The opinion of the court was delivered by: Garland E. Burrell, Jr. United States District Judge
ORDER GRANTING IN PART AND DENYING IN PART DEFENDANTS' MOTION TO DISMISS AND DENYING DEFENDANTS' MOTION TO STRIKE
Defendants GMAC Mortgage, LLC; Mortgage Electronic Registration Systems, Inc.; and Executive Trustee Services, LLC dba ETS Services, LLC ("Defendants") move for dismissal of Plaintiffs' complaint under Federal Rule of Civil Procedure 12(b)(6), arguing Plaintiffs failed to allege sufficient facts to state viable claims. Defendants also move to strike Plaintiffs' punitive damages claim and request for attorneys' fees under Federal Rule of Civil Procedure 12(f). For the reasons stated below, Defendants' motion to dismiss is GRANTED AND DENIED IN PART and their motion to strike is DENIED.
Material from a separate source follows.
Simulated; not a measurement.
{"formula": "LaFe2Co2B", "space_group": "Cmm2", "property": "electric field gradients and quadrupole couplings", "method": {"name": "r²SCAN", "program": "dft", "known_error": "In our tests on 74 crystals, none a known magnet or with a U, 83 quadrupole couplings lay typically 10% from the measured ones, but small ones can be far off, and in four salts with nearly degenerate d orbitals Fe's Mössbauer splittings were mostly 1.6 to 3 times too large."}, "notes": ["The gradients are for atoms at rest. Vzz is the tensor's principal value of largest size. A coupling is the size of eQVzz/h, for the isotope's tabulated quadrupole moment Q (Stone, IAEA, INDC(NDS)-0833, 2021). A site's number counts its element's sites in the structure's order.", "The gradients are those of the magnetic state, whose order, uneven filling of the orbitals or slight distortion can give a site a gradient or an asymmetry that the structure's symmetry forbids. Where it makes a site's atoms differ, the largest is given. An NQR line leaves out the hyperfine field of that order, which would split it.", "The remaining notes are on the crystal's structure and ground state.", "r²SCAN puts the magnetic metals Cr, Fe and Co too low in energy beside many of their compounds, so one that has been made can seem unstable, most of all where that element is among its competing phases.", "r²SCAN can give a metal moments that are too large, or that the real one lacks, and can choose the wrong order."], "values": {"sites": {"La1": {"Vzz_1e21_V_per_m2": 12.2, "asymmetry": 0.1, "isotope": "139La", "quadrupole_coupling_size_MHz": 60.9, "highest_NQR_line_MHz": 13.0}, "La2": {"Vzz_1e21_V_per_m2": 30.0, "asymmetry": 0.05, "isotope": "139La", "quadrupole_coupling_size_MHz": 149, "highest_NQR_line_MHz": 32.0}, "Fe1": {"Vzz_1e21_V_per_m2": 7.17, "asymmetry": 0.38}, "Fe2": {"Vzz_1e21_V_per_m2": -8.45, "asymmetry": 0.01}, "Co1": {"Vzz_1e21_V_per_m2": -3.55, "asymmetry": 0.34, "isotope": "59Co", "quadrupole_coupling_size_MHz": 36.1, "highest_NQR_line_MHz": 7.64}, "Co2": {"Vzz_1e21_V_per_m2": 5.14, "asymmetry": 0.68, "isotope": "59Co", "quadrupole_coupling_size_MHz": 52.2, "highest_NQR_line_MHz": 10.6}, "Co3": {"Vzz_1e21_V_per_m2": 2.39, "asymmetry": 0.79, "isotope": "59Co", "quadrupole_coupling_size_MHz": 24.3, "highest_NQR_line_MHz": 4.86}, "B": {"Vzz_1e21_V_per_m2": -0.08, "asymmetry": 0.11, "Vzz_axis": "along c", "isotope": "11B", "quadrupole_coupling_size_MHz": 0.075, "highest_NQR_line_MHz": 0.038}}}, "structure": {"cell": {"a": 5.292, "b": 8.953, "c": 6.903}, "sites": [["La", "2a", 0, 0, 0], ["La", "2a", 0, 0, 0.4867], ["Fe", "4c", 0.25, 0.25, 0.7097], ["Fe", "4e", 0, 0.3356, 1.0073], ["Co", "2b", 0, 0.5, 0.2861], ["Co", "2b", 0, 0.5, 0.7097], ["Co", "4c", 0.25, 0.25, 0.2898], ["B", "4e", 0, 0.3342, 0.4942]], "relaxed_in": "r²SCAN", "starting_structure": "a guess, made by putting other elements into another crystal's structure, and relaxing or resizing it with learned potentials"}, "ground_state": {"method": "r²SCAN", "program": "dft", "energy_above_hull_meV_per_atom": 175, "magnetic_order": "antiferromagnetic"}, "notes_on_the_results": {"notes": ["Among the atoms of B, Vzz lies along 2 different directions.", "By Löwdin's projections, B's p orbital along the axis of Vzz holds 1.00 electrons, and the two across it 0.94 each on average. These counts move charge from anions to cations, so they compare only between sites with like neighbours, and to about 0.03 electron. In our tests an imbalance of under 0.2 electron followed the gradient poorly.", "At La1, La2, Fe1, Fe2, Co1, Co2 and Co3, a coarser mesh of k-points may change the gradient by up to a quarter, or by 0.04 × 10²¹ V/m² where it is small."]}, "run_times": {"this_property": ["r²SCAN single point with electric field gradients, 2 runs (24 atoms, spin-polarised): 5.2 min (576 k-points) and 7.1 min (300 k-points) on 16 vCPUs.", "r²SCAN single point (24 atoms, 300 k-points, spin-polarised): 8.2 min on 16 vCPUs (Intel Xeon).", "Together these used 5.5 vCPU-hours."]}}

Plaintiffs did not file an Opposition or Notice of Opposition in response to either motion as required by Local Rule 230(c).
Plaintiffs are cautioned that failing to comply with the Local Rules can subject them to sanctions. L.R. 110.
A Rule 12(b)(6) dismissal motion tests the legal sufficiency of the claims alleged in the complaint. Novarro v. Black, 250 F.3d 729, 732 (9th Cir. 2001). A pleading must contain "a short and plain statement of the claim showing that the pleader is entitled to relief . . . ." Fed. R. Civ. P. 8(a)(2). The complaint must "give the defendant fair notice of what the [plaintiff's] claim is and the grounds upon which relief rests . . . ." Bell Atlantic Corp. v. Twombly, 550 U.S. 544, 555 (2007).
Dismissal of a claim under Rule 12(b)(6) is appropriate only where the complaint either 1) lacks a cognizable legal theory, or 2) lacks factual allegations sufficient to support a cognizable legal theory. Balistreri v. Pacific Police Dept., 901 F.2d 696, 699 (9th Cir. 1988). To avoid dismissal, the plaintiff must allege "only enough facts to state a claim to relief that is plausible on its face." Twombly, 550 U.S. at 547.
In deciding a Rule 12(b)(6) motion, the material allegations of the complaint are accepted as true and all reasonable inferences are drawn in favor of the plaintiff. See al-Kidd v. Ashcroft, 580 F.3d 949, 956 (9th Cir. 2009). However, neither conclusory statements nor legal conclusions are entitled to a presumption of truth. See Ashcroft v. Iqbal, 129 S.Ct. 1937, 1949-50 (2009); Twombly, 550 U.S. at 555.
If a Rule 12(b)(6) motion is granted, the "district court should grant leave to amend even if no request to amend the pleadings is made, unless it determines that the pleading could not possibly be cured by the allegation of other facts." Lopez v. Smith, 203 F.3d 1122, 1127 (9th Cir. 2000)(quoting Doe v. U.S., 58 F.3d 484, 497 (9th Cir. 1995)).
Defendants' motions include a request that the Court take judicial notice of three documents recorded with the Sacramento County Recorder: a Grant Deed recorded on March 14, 2008; a Deed of Trust recorded on March 14, 2008; and a Notice of Default and Election to Sell recorded on November 24, 2009. (Defs.' Req. for Judicial Notice ("RJN") Exs. 1-3.)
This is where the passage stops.